Political Will Developing
Minin’s case then, and Viktor Bout’s case today, can sour activists like Lambe. But she also pointed out that recent years have seen indictments over complicated alleged transnational crimes that 10 years ago would never have been attempted. Former Liberian president Charles Taylor is facing a war crimes trial in The Hague. In October, a French court sentenced two businessmen to six years in prison for shipping nearly $800 million in weapons to Angola in the 1990s. And earlier this month, Britain sentenced one of its millionaire businessmen to nearly three years in jail for selling amphibious vehicles to Sudan.

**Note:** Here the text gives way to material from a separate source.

0.5, 0.2617], ["Si", 0.75, 0.75, 0.2617], ["Si", 0.125, 0.375, 0.2181], ["Si", 0.375, 0.125, 0.2181], ["Si", 0.125, 0.875, 0.2181], ["Si", 0.375, 0.625, 0.2181], ["Si", 0.625, 0.375, 0.2181], ["Si", 0.875, 0.125, 0.2181], ["Si", 0.625, 0.875, 0.2181], ["Si", 0.875, 0.625, 0.2181], ["Si", 0.0, 0.25, 0.1745], ["Si", 0.25, 0.0, 0.1745], ["Si", 0.0, 0.75, 0.1745], ["Si", 0.25, 0.5, 0.1745], ["Si", 0.5, 0.25, 0.1745], ["Si", 0.75, 0.0, 0.1745], ["Si", 0.5, 0.75, 0.1745], ["Si", 0.75, 0.5, 0.1745], ["Si", 0.125, 0.125, 0.1309], ["Si", 0.375, 0.375, 0.1309], ["Si", 0.125, 0.625, 0.1309], ["Si", 0.375, 0.875, 0.1309], ["Si", 0.625, 0.125, 0.1309], ["Si", 0.875, 0.375, 0.1309], ["Si", 0.625, 0.625, 0.1309], ["Si", 0.875, 0.875, 0.1309], ["Si", 0.9927, 0.0091, 0.0898], ["Si", 0.2509, 0.2514, 0.0876], ["Si", 0.0027, 0.5021, 0.0855], ["Si", 0.249, 0.7522, 0.0875], ["Si", 0.5025, 0.9983, 0.0844], ["Si", 0.7489, 0.2502, 0.0848], ["Si", 0.5017, 0.5007, 0.0885], ["Si", 0.7523, 0.7431, 0.0849], ["Si", 0.1329, 0.3804, 0.0427], ["Si", 0.3726, 0.1274, 0.0425], ["Si", 0.1191, 0.886, 0.0496], ["Si", 0.3808, 0.6287, 0.0458], ["Si", 0.6174, 0.3748, 0.0426], ["Si", 0.8771, 0.1271, 0.0404], ["Si", 0.6299, 0.8687, 0.0399], ["Si", 0.8933, 0.6333, 0.0376], ["Si", 0.0324, 0.2336, 0.0004], ["Si", 0.2239, 0.0194, 0.0041], ["Si", 0.9696, 0.8133, 0.003], ["Si", 0.2737, 0.4988, 0.0003], ["Si", 0.465, 0.2801, 0.0003], ["Si", 0.7928, 0.9598, 0.0012], ["Si", 0.5229, 0.7174, 0.9977], ["Si", 0.7052, 0.4897, 0.9869], ["O", 0.4551, 0.75, 0.9513], ["Al", 0.4426, 0.7726, 0.6539], ["O", 0.3008, 0.4496, 0.6485], ["O", 0.9619, 0.6891, 0.5451], ["O", 0.6479, 0.877, 0.6686], ["O", 0.9196, 0.4559, 0.579], ["Al", 0.3487, 0.8777, 0.518], ["Zr", 0.7688, 0.4193, 0.6135], ["O", 0.582, 0.4701, 0.7896], ["O", 0.6209, 0.6124, 0.9812], ["O", 0.0474, 0.366, 0.7715], ["O", 0.9865, 0.2419, 0.5348], ["O", 0.8092, 0.2133, 0.6103], ["O", 0.53, 0.5038, 0.4852], ["Zr", 0.1691, 0.5198, 0.7886], ["O", 0.5657, 0.5976, 0.8744], ["Al", 0.875, 0.1687, 0.5038], ["Zr", 0.947, 0.69, 0.839], ["O", 0.9518, 0.0413, 0.9023], ["O", 0.687, 0.9397, 0.7679], ["O", 0.2383, 0.2324, 0.7024], ["Al", 0.9255, 0.1573, 0.8645], ["Zr", 0.7395, 0.7629, 0.6253], ["O", 0.6072, 0.8485, 0.8798], ["O", 0.7648, 0.6765, 0.8158], ["O", 0.7786, 0.585, 0.6377], ["O", 0.0109, 0.3061, 0.865], ["O", 0.3513, 0.751, 0.8805], ["O", 0.3573, 0.5328, 0.7999], ["O", 0.6148, 0.1317, 0.4541], ["O", 0.3071, 0.6892, 0.6338], ["O", 0.9931, 0.6089, 0.7788], ["O", 0.2881, 0.8187, 0.7909], ["O", 0.4302, 0.3205, 0.7348], ["Al", 0.0908, 0.2743, 0.817], ["O", 0.7983, 0.7482, 0.734], ["Al", 0.3559, 0.3256, 0.6793], ["O", 0.7, 0.7035, 0.5615], ["O", 0.0839, 0.7965, 0.6173], ["O", 0.1285, 0.1241, 0.9849], ["Zr", 0.8187, 0.5971, 0.5283], ["O", 0.1333, 0.6328, 0.4527], ["Al", 0.5317, 0.4315, 0.5348], ["O", 0.5052, 0.337, 0.8647], ["Zr", 0.6246, 0.0936, 0.8018], ["O", 0.8186, 0.0503, 0.8304], ["O", 0.1701, 0.559, 0.5762], ["O", 0.4464, 0.5406, 0.568], ["Al", 0.7602, 0.0739, 0.5863], ["O", 0.8699, 0.8706, 0.4508], ["O", 0.7419, 0.9894, 0.9525], ["O", 0.0839, 0.0251, 0.5886], ["O", 0.2122, 0.0607, 0.7542], ["O", 0.1998, 0.2967, 0.5598], ["Zr", 0.2365, 0.9235, 0.6056], ["O", 0.9323, 0.0524, 0.6627], ["O", 0.4284, 0.0321, 0.7177], ["Al", 0.892, 0.6175, 0.7352], ["Al", 0.235, 0.7749, 0.8416], ["Al", 0.0076, 0.8933, 0.907], ["O", 0.7544, 0.6696, 0.4754], ["O", 0.8159, 0.4701, 0.7402], ["Al", 0.8284, 0.1949, 0.6668], ["O", 0.3697, 0.3898, 0.9834], ["O", 0.8756, 0.8161, 0.8869], ["Zr", 0.0883, 0.1096, 0.7038], ["Zr", 0.7448, 0.9543, 0.8903], ["O", 0.5532, 0.7034, 0.6231], ["Al", 0.6199, 0.5976, 0.8238], ["Al", 0.6996, 0.7808, 0.7772], ["Zr", 0.1533, 0.1375, 0.5355], ["O", 0.8297, 0.9312, 0.5947], ["O", 0.2753, 0.9303, 0.9659], ["Al", 0.9531, 0.9987, 0.7987], ["O", 0.7328, 0.3386, 0.6735], ["Zr", 0.9044, 0.3968, 0.9111], ["O", 0.1468, 0.8422, 0.8845], ["Al", 0.973, 0.9293, 0.6242], ["Zr", 0.4274, 0.3525, 0.809], ["Zr", 0.805, 0.936, 0.7048], ["Zr", 0.549, 0.1054, 0.5315], ["Al", 0.3165, 0.5443, 0.6035], ["O", 0.2223, 0.8094, 0.5516], ["O", 0.5047, 0.2731, 0.5354], ["O", 0.1777, 0.9876, 0.6693], ["O", 0.7451, 0.1045, 0.5309], ["Zr", 0.0636, 0.4127, 0.5447], ["O", 0.044, 0.8116, 0.9556], ["O", 0.544, 0.5236, 0.7059], ["O", 0.8433, 0.5393, 0.9986], ["O", 0.4615, 0.9928, 0.4859], ["Zr", 0.646, 0.3855, 0.73], ["O", 0.8892, 0.8223, 0.6624], ["Al", 0.3514, 0.1598, 0.7431], ["O", 0.6157, 0.1025, 0.8678], ["O", 0.9466, 0.0177, 0.743], ["O", 0.9295, 0.5546, 0.8838], ["O", 0.3114, 0.0238, 0.5508], ["O", 0.2283, 0.5961, 0.9628], ["O", 0.364, 0.3673, 0.451], ["O", 0.2482, 0.5616, 0.7298], ["O", 0.9583, 0.2625, 0.6951], ["O", 0.4614, 0.2223, 0.6552], ["O", 0.9841, 0.0575, 0.4839], ["O", 0.7212, 0.4123, 0.9416], ["Zr", 0.4411, 0.6097, 0.7472], ["O", 0.9826, 0.4847, 0.489], ["O", 0.53, 0.2217, 0.9578], ["Al", 0.5358, 0.6873, 0.567], ["O", 0.6752, 0.237, 0.7709], ["Zr", 0.5315, 0.0576, 0.6611], ["O", 0.1475, 0.7808, 0.711], ["O", 0.7082, 0.0977, 0.6875], ["O", 0.4702, 0.8099, 0.5438], ["O", 0.2371, 0.3415, 0.8155], ["O", 0.804, 0.2763, 0.4711], ["O", 0.9861, 0.3116, 0.9591], ["Zr", 0.2814, 0.895, 0.7341], ["Al", 0.1048, 0.7113, 0.5682], ["Al", 0.9584, 0.3964, 0.7254], ["O", 0.6814, 0.4551, 0.5573], ["O", 0.4393, 0.16, 0.7947], ["O", 0.1465, 0.6379, 0.8373], ["O", 0.4115, 0.7638, 0.7092], ["O", 0.0353, 0.1251, 0.8191], ["O", 0.0032, 0.5405, 0.6979], ["O", 0.9935, 0.8523, 0.8126], ["O", 0.4061, 0.9236, 0.6372], ["Al", 0.5077, 0.7309, 0.8955], ["O", 0.2143, 0.187, 0.4771], ["O", 0.2949, 0.8182, 0.4701], ["Zr", 0.1617, 0.6366, 0.6789], ["Zr", 0.2509, 0.7692, 0.9379], ["Zr", 0.6178, 0.2607, 0.9045], ["O", 0.5968, 0.0619, 0.5939], ["O", 0.5565, 0.7106, 0.7852], ["O", 0.8004, 0.2518, 0.8864]]}, "definitions": "The barrier for holes is the channel's valence edge less the insulator's, and that for electrons is the insulator's conduction edge less the channel's. By our own rule, the glass's valence edge passes over one filled level for every 20 anions, which in oxides usually puts it 0.2 to 0.7 eV under the highest, and with nitrogen can put it further. Its conduction edge passes over up to as many empty levels that are spread over fewer than ten atoms.", "run_times": ["r²SCAN and HSE06 on the channel's crystal in our DFT code (8 atoms): 26 s on 16 vCPUs (Intel Xeon).", "melt, quench and vibrations of the glass with PET-MAD, 6 runs (110 atoms): 1,083 to 4,447 s each on 4 vCPUs (AMD EPYC, Intel Xeon).", "r²SCAN relaxation of the glass in our DFT code, 6 runs (110 atoms): 102 to 348 s each on 16 vCPUs (AMD EPYC, Intel Xeon).", "levels of the glass in our DFT code, once with HSE06 and twice with dielectric-dependent PBE0, 6 runs (110 atoms): 188 to 1,112 s each on 16 vCPUs (AMD EPYC, Intel Xeon).", "melt and quench of the insulator on the channel with PET-MAD, 10 runs (225 atoms): 626 to 2,172 s each on 16 vCPUs (AMD EPYC, Intel Xeon).", "r²SCAN relaxation of the stack in our DFT code, 10 runs (225 atoms): 92 to 371 s each on 16 vCPUs (AMD EPYC, Intel Xeon)."]}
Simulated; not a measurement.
{"material": "amorphous Ho₀.₆Dy₀.₄O₁.₅ on GaN", "family": "amorphous insulators on GaN and silicon carbide", "design": {"channel": "GaN", "host": "Ho", "guest": "Dy", "share": 0.4, "nitrogen": 0}, "what": "one cell of amorphous Ho₀.₆Dy₀.₄O₁.₅", "formula": "Dy16Ho24O60", "method": "Quenched from the melt with the learned potential PET-MAD, which also gave the vibrations, and relaxed with its cell in r²SCAN (our DFT code). The gap with vibrations is from one snapshot, so its difference from the gap at rest is noisy. A gap is at Γ. It passes over one filled level for every 20 anions, and up to as many empty ones that are spread over fewer than ten atoms. The optical permittivity is from r²SCAN in VASP.", "check_against_measurements": {"summary": "Barriers for holes were compared with 18 photoemission values from three groups, mostly of simple oxides on GaN. A change of insulator within one group's values was 0.63 eV off, against 1.03 eV for predicting no change, but among the metal oxides alone it was hardly better than predicting no change. Barriers for electrons failed the same check (1.6 eV off, no better than no change), and oxynitrides, the interface's own dipole and the other properties are unchecked.", "properties": {"barrier for holes": {"bar": "missed, with an error in a change of 0.63 eV, where 0.5 was allowed and predicting no change gives 1.03", "least_change_taken_as_resolved": "0.65 eV"}}, "failed": {"barrier for electrons": "an error in a change of 1.63 eV, against a bar of 0.50 and 1.60 for predicting no change"}}, "known_limit": "Against 12 measured cases on GaN and SiC, ten of this method's conduction edges were within about 0.8 eV, as often high as low. MgO's was about 3 eV too low, and that of an oxide of Al and Ti 1.5 eV too high. So a change in the barrier for electrons between insulators was no better than predicting none. Where our DFT code holds a lanthanide's 4f shell in the core, it uses pslibrary's PAW files with an added f projector. That projector was set by agreement with VASP, so a repeat in VASP isn't wholly independent.", "caveats": ["The learned potential treated Dy as Y. DFT has Dy with its 4f shell in the core, so the edges leave out any 4f levels.", "The learned potential treated Ho as Y. DFT has Ho with its 4f shell in the core, so the edges leave out any 4f levels.", "By our own rule, a cell is partly crystallised if its cations' strongest Bragg peak is over half a perfect crystal's. Glassy ones have 0.15 to 0.4 of it, and some lie between.", "The hybrid's gaps of these glasses can miss those of real films by about 2 eV either way. Silica's is 9.9 eV against a measured 8.9 (Afanas'ev and Stesmans, 2000), and MgO's barriers on GaN are 2.3 eV for holes and 0.1 for electrons, against a measured 1.2 and 2.8 (Supardan and colleagues, 2019)."], "quench_ps": 13.8, "partly_crystallised": false, "density_g_cm3": 8.455, "optical_permittivity_zz": 3.859, "gap_ev": {"r2scan": 3.903, "hse06": 4.894, "dielectric_dependent_pbe0": 5.706, "dielectric_dependent_pbe0_with_vibrations": 5.541}, "cations": {"Dy": {"anions_around": 6.062, "median_bond_angstrom": 2.274}, "Ho": {"anions_around": 6.125, "median_bond_angstrom": 2.267}}, "largest_force_left_ev_angstrom": 0.042, "structure_from_learned_potential": {"lattice_angstrom": [[11.491, 0.0, 0.0], [0.0, 11.491, 0.0], [0.0, 0.0, 11.491]], "sites_fractional": [["O", 0.6251, 0.091, 0.9605], ["Dy", 0.157, 0.8893, 0.337], ["Ho", 0.2605, 0.3022, 0.0397], ["Dy", 0.8865, 0.0063, 0.4044], ["O", 0.3651, 0.9603, 0.9571], ["O", 0.3423, 0.4677, 0.1121], ["O", 0.916, 0.6137, 0.1949], ["Dy", 0.9383, 0.7727, 0.6038], ["Dy", 0.7718, 0.2215, 0.8992], ["Ho", 0.264, 0.6518, 0.1934], ["O", 0.8821, 0.1225, 0.7875], ["O", 0.1282, 0.6436, 0.8092], ["Dy", 0.9456, 0.9712, 0.8905], ["Ho", 0.5478, 0.2292, 0.1017], ["O", 0.9184, 0.4044, 0.4191], ["O", 0.435, 0.7502, 0.5825], ["O", 0.6688, 0.2591, 0.734], ["O", 0.97, 0.0757, 0.5602], ["Ho", 0.2968, 0.3439, 0.6024], ["O", 0.84, 0.6515, 0.4847], ["Ho", 0.5687, 0.4865, 0.4049], ["Dy", 0.3114, 0.4052, 0.3009], ["O", 0.181, 0.5537, 0.3468], ["O", 0.617, 0.5674, 0.599], ["O", 0.1744, 0.3856, 0.8752], ["Ho", 0.6131, 0.022, 0.3362], ["O", 0.8543, 0.8724, 0.7553], ["Ho", 0.02, 0.4698, 0.2723], ["O", 0.6473, 0.6656, 0.3504], ["Dy", 0.9959, 0.5056, 0.8083], ["O", 0.7886, 0.8826, 0.5335], ["O", 0.1254, 0.8262, 0.6173], ["Ho", 0.2602, 0.5567, 0.9112], ["O", 0.9841, 0.8375, 0.3911], ["O", 0.3142, 0.7847, 0.349], ["O", 0.1522, 0.224, 0.6554], ["O", 0.8825, 0.098, 0.0342], ["Dy", 0.8145, 0.4829, 0.5748], ["O", 0.432, 0.3525, 0.457], ["O", 0.9605, 0.3806, 0.6608], ["O", 0.3251, 0.9746, 0.7097], ["Ho", 0.017, 0.2639, 0.5132], ["Ho", 0.5716, 0.2203, 0.5582], ["O", 0.7254, 0.1156, 0.4656], ["Ho", 0.2021, 0.9815, 0.0487], ["O", 0.4353, 0.6908, 0.1096], ["Dy", 0.4219, 0.9449, 0.5492], ["O", 0.2001, 0.2929, 0.4335], ["O", 0.1413, 0.3375, 0.1953], ["Dy", 0.5001, 0.764, 0.2789], ["O", 0.6892, 0.3588, 0.4775], ["O", 0.3539, 0.7241, 0.8615], ["Ho", 0.7763, 0.2857, 0.3212], ["O", 0.5938, 0.7664, 0.8207], ["O", 0.8417, 0.8437, 0.0054], ["O", 0.9404, 0.1736, 0.3327], ["O", 0.326, 0.5288, 0.6378], ["O", 0.4571, 0.5094, 0.8821], ["O", 0.5694, 0.0327, 0.6616], ["Dy", 0.7699, 0.0311, 0.6568], ["O", 0.377, 0.2355, 0.1974], ["O", 0.4671, 0.102, 0.4294], ["O", 0.1466, 0.5904, 0.0624], ["O", 0.4277, 0.244, 0.694], ["O", 0.2492, 0.0042, 0.4651], ["Ho", 0.2943, 0.1458, 0.3481], ["Ho", 0.8328, 0.7331, 0.3141], ["Ho", 0.0139, 0.7207, 0.0522], ["Ho", 0.2969, 0.6491, 0.49], ["O", 0.8659, 0.6196, 0.714], ["Dy", 0.1465, 0.0291, 0.6281], ["Ho", 0.7341, 0.9833, 0.0915], ["O", 0.1337, 0.1624, 0.0064], ["Dy", 0.5255, 0.3455, 0.8272], ["O", 0.6788, 0.6162, 0.0169], ["Dy", 0.4501, 0.0755, 0.8184], ["O", 0.6806, 0.1486, 0.209], ["O", 0.9103, 0.3549, 0.9171], ["Dy", 0.8135, 0.4774, 0.0494], ["Ho", 0.7737, 0.7193, 0.8689], ["O", 0.1592, 0.8136, 0.1633], ["Ho", 0.0595, 0.2279, 0.8242], ["O", 0.4105, 0.5757, 0.3419], ["O", 0.0942, 0.8596, 0.9477], ["O", 0.8876, 0.3542, 0.1772], ["O", 0.5588, 0.9052, 0.158], ["O", 0.6075, 0.4063, 0.2244], ["O", 0.6452, 0.3581, 0.9862], ["Ho", 0.2075, 0.8236, 0.7949], ["O", 0.5538, 0.8708, 0.4262], ["O", 0.7779, 0.9179, 0.2708], ["O", 0.1081, 0.0343, 0.81], ["Ho", 0.008, 0.198, 0.154], ["Ho", 0.5298, 0.5197, 0.0725], ["Dy", 0.4858, 0.8154, 0.9769], ["O", 0.422, 0.2359, 0.944], ["Ho", 0.652, 0.7448, 0.5309], ["O", 0.9093, 0.6015, 0.9472], ["O", 0.1659, 0.0525, 0.2307], ["Ho", 0.4764, 0.6377, 0.7311]]}, "structure_after_r2scan": {"lattice_angstrom": [[11.412, -0.079, 0.015], [-0.079, 11.466, -0.216], [0.015, -0.216, 11.289]], "sites_fractional": [["O", 0.6236, 0.0842, 0.9554], ["Dy", 0.1601, 0.8938, 0.3397], ["Ho", 0.2601, 0.3054, 0.0372], ["Dy", 0.8889, 0.0035, 0.3992], ["O", 0.3649, 0.9623, 0.9598], ["O", 0.3359, 0.4721, 0.1095], ["O", 0.9132, 0.6129, 0.1948], ["Dy", 0.9433, 0.7685, 0.5972], ["Dy", 0.7715, 0.2197, 0.9043], ["Ho", 0.2611, 0.653, 0.1958], ["O", 0.8847, 0.1215, 0.7883], ["O", 0.1338, 0.6424, 0.8027], ["Dy", 0.946, 0.9708, 0.8903], ["Ho", 0.5449, 0.2374, 0.1096], ["O", 0.9181, 0.3991, 0.4234], ["O", 0.4403, 0.7486, 0.5822], ["O", 0.6714, 0.2516, 0.735], ["O", 0.9744, 0.07, 0.5599], ["Ho", 0.2965, 0.3457, 0.6048], ["O", 0.845, 0.6453, 0.4798], ["Ho", 0.5601, 0.4836, 0.4088], ["Dy", 0.3036, 0.4114, 0.3021], ["O", 0.1745, 0.5634, 0.3509], ["O", 0.6187, 0.5658, 0.6009], ["O", 0.1773, 0.3864, 0.8723], ["Ho", 0.6133, 0.016, 0.3305], ["O", 0.8569, 0.8691, 0.7507], ["Ho", 0.0131, 0.4751, 0.28], ["O", 0.6452, 0.6599, 0.3551], ["Dy", 0.9996, 0.5059, 0.809], ["O", 0.7925, 0.8767, 0.5269], ["O", 0.1459, 0.805, 0.5985], ["Ho", 0.2627, 0.5597, 0.911], ["O", 0.9846, 0.8342, 0.3857], ["O", 0.3167, 0.7899, 0.357], ["O", 0.1531, 0.2217, 0.6563], ["O", 0.8788, 0.1, 0.0356], ["Dy", 0.8144, 0.4815, 0.5742], ["O", 0.4254, 0.3461, 0.454], ["O", 0.9593, 0.3767, 0.6619], ["O", 0.3265, 0.9703, 0.7111], ["Ho", 0.0184, 0.26, 0.514], ["Ho", 0.5727, 0.2162, 0.5569], ["O", 0.7295, 0.1124, 0.4648], ["Ho", 0.2017, 0.9857, 0.0495], ["O", 0.4307, 0.6905, 0.1071], ["Dy", 0.4217, 0.9424, 0.5448], ["O", 0.1953, 0.2969, 0.4351], ["O", 0.1351, 0.3485, 0.1943], ["Dy", 0.498, 0.7564, 0.2845], ["O", 0.6831, 0.3566, 0.476], ["O", 0.3548, 0.7259, 0.8593], ["Ho", 0.7782, 0.279, 0.3252], ["O", 0.5966, 0.7654, 0.8216], ["O", 0.8423, 0.8443, 0.0039], ["O", 0.941, 0.1727, 0.3328], ["O", 0.3261, 0.5318, 0.6335], ["O", 0.4581, 0.5111, 0.8812], ["O", 0.5699, 0.0303, 0.6574], ["Dy", 0.7706, 0.0301, 0.654], ["O", 0.3695, 0.241, 0.1948], ["O", 0.4713, 0.0996, 0.4254], ["O", 0.144, 0.596, 0.0578], ["O", 0.428, 0.2441, 0.6907], ["O", 0.2542, 0.0139, 0.4666], ["Ho", 0.301, 0.1538, 0.3521], ["Ho", 0.8269, 0.733, 0.3145], ["Ho", 0.0139, 0.7259, 0.056], ["Ho", 0.28, 0.663, 0.5028], ["O", 0.8717, 0.6196, 0.7125], ["Dy", 0.1516, 0.0306, 0.6299], ["Ho", 0.7321, 0.9836, 0.0875], ["O", 0.1313, 0.165, 0.0067], ["Dy", 0.5281, 0.3454, 0.8276], ["O", 0.6786, 0.617, 0.0195], ["Dy", 0.4564, 0.0744, 0.8218], ["O", 0.6766, 0.1482, 0.2077], ["O", 0.9136, 0.3546, 0.9204], ["Dy", 0.8145, 0.4812, 0.0524], ["Ho", 0.7756, 0.7171, 0.868], ["O", 0.165, 0.8173, 0.1624], ["Ho", 0.0573, 0.2289, 0.8258], ["O", 0.4068, 0.5776, 0.3409], ["O", 0.0939, 0.8592, 0.9468], ["O", 0.8822, 0.3543, 0.1809], ["O", 0.5573, 0.9033, 0.1613], ["O", 0.5901, 0.4054, 0.2231], ["O", 0.6455, 0.3594, 0.9884], ["Ho", 0.2115, 0.8221, 0.7933], ["O", 0.5619, 0.8695, 0.4283], ["O", 0.7779, 0.9154, 0.2639], ["O", 0.1106, 0.0314, 0.8123], ["Ho", 0.0068, 0.2047, 0.1544], ["Ho", 0.5266, 0.5217, 0.0726], ["Dy", 0.4855, 0.8178, 0.9794], ["O", 0.4245, 0.2389, 0.9454], ["Ho", 0.6501, 0.7447, 0.5358], ["O", 0.9088, 0.6038, 0.9474], ["O", 0.1692, 0.0566, 0.2345], ["Ho", 0.4769, 0.6352, 0.7288]]}, "run_times": ["r²SCAN and HSE06 on the channel's crystal in our DFT code (4 atoms): 11 s on 16 vCPUs (Intel Xeon).", "melt, quench and vibrations of the glass with PET-MAD, 6 runs (100 atoms): 1,720 to 2,027 s each on 4 vCPUs (AMD EPYC).", "r²SCAN relaxation of the glass in our DFT code, 6 runs (100 atoms): 150 to 408 s each on 16 vCPUs (Intel Xeon).", "levels of the glass in our DFT code, once with HSE06 and twice with dielectric-dependent PBE0, 6 runs (100 atoms): 287 to 446 s each on 16 vCPUs (Intel Xeon).", "melt and quench of the insulator on the channel with PET-MAD, 10 runs (277 atoms): 789 to 1,380 s each on 16 vCPUs (AMD EPYC, Intel Xeon).", "r²SCAN relaxation of the stack in our DFT code, 10 runs (367 atoms): 320 to 744 s each on 16 vCPUs (AMD EPYC, Intel Xeon)."]}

“There’s political will developing. If jurisdictions know that other jurisdictions are trying, then it gives them a boost,” Lambe said. “There appears to be greater international cooperation on a lot of different issues, not just arms trafficking. It’s a chicken and egg situation – greater cooperation equals greater cooperation, which equals successes which equals greater cooperation. I feel like generally there’s a greater cooperation than before, though there is still a long way to go.”
James Soiles, the DEA agent, thinks everyone can do better. “Guys like Bout and Kassar, they’re the fuel – without the weapons you don’t have the mayhem,” he said. “We have to do better at closing the gaps. By ‘we,’ I’m not saying DEA or the US government, I’m talking globally – all of our countries have to do better.”